▶ Assignment
The lines to repeat are those below from the one containing "First-principles data" down to the one containing "Remark, Result, measured", both included; reproduce them exactly and nothing else.

---

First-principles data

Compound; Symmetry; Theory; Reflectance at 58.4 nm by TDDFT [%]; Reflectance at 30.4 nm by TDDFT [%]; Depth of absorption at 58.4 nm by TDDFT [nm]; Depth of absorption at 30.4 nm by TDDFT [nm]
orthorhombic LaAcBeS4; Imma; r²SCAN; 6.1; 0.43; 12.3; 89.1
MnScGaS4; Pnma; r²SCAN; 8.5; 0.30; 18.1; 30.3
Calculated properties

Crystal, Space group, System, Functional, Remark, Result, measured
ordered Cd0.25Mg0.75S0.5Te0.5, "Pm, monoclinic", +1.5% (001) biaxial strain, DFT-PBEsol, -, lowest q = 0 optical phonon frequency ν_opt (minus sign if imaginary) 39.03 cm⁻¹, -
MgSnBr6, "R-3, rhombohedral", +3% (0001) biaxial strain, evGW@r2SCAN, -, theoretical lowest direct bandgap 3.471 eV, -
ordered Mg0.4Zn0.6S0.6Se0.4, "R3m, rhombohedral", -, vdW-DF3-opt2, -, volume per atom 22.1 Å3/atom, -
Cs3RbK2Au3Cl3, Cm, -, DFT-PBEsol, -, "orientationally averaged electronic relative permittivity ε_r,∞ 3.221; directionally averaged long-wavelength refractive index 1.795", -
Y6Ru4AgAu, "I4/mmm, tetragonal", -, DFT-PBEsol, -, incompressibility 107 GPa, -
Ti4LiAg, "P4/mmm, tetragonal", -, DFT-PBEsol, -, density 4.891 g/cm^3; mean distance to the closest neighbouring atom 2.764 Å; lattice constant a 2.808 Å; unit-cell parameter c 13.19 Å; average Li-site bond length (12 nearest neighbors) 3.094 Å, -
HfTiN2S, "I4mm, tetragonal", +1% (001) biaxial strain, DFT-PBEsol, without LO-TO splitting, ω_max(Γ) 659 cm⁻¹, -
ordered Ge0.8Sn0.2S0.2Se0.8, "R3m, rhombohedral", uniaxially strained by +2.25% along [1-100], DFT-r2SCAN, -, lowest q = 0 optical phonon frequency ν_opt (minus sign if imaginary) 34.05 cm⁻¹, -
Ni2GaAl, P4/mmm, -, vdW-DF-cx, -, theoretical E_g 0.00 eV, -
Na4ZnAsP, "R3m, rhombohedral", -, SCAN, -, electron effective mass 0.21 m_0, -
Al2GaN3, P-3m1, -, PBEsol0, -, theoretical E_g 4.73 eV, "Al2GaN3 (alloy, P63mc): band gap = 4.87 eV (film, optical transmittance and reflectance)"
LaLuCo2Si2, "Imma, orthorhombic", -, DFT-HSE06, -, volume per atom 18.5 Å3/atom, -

---

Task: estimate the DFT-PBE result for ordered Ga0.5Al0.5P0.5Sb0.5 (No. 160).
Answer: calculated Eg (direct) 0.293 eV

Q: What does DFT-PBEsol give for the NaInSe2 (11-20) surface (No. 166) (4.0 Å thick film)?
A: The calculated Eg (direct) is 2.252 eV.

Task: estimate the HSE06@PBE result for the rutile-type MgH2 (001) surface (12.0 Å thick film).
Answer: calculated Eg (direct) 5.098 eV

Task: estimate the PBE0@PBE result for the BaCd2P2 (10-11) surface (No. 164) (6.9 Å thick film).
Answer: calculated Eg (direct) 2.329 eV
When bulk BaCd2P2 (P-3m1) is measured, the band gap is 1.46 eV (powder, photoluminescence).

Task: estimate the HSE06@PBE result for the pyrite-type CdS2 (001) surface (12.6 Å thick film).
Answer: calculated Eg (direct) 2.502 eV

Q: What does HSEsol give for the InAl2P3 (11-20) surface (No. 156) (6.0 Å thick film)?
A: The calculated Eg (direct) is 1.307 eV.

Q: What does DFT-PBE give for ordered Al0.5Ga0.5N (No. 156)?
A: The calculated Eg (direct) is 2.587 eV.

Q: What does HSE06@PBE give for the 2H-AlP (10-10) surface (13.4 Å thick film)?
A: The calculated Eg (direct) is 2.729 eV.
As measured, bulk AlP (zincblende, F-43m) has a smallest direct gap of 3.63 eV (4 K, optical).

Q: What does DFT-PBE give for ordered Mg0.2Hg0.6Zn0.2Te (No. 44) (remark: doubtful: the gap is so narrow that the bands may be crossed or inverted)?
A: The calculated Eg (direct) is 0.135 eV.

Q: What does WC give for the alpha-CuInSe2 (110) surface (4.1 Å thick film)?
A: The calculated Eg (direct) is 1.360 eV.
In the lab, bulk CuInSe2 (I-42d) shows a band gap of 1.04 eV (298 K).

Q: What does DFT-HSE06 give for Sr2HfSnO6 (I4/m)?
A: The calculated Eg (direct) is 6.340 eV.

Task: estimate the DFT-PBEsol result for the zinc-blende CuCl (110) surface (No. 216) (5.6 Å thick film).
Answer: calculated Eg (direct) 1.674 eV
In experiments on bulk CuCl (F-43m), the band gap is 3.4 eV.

---

▶ Solution to this problem
First-principles data

Compound; Symmetry; Theory; Reflectance at 58.4 nm by TDDFT [%]; Reflectance at 30.4 nm by TDDFT [%]; Depth of absorption at 58.4 nm by TDDFT [nm]; Depth of absorption at 30.4 nm by TDDFT [nm]
orthorhombic LaAcBeS4; Imma; r²SCAN; 6.1; 0.43; 12.3; 89.1
MnScGaS4; Pnma; r²SCAN; 8.5; 0.30; 18.1; 30.3
Calculated properties

Crystal, Space group, System, Functional, Remark, Result, measured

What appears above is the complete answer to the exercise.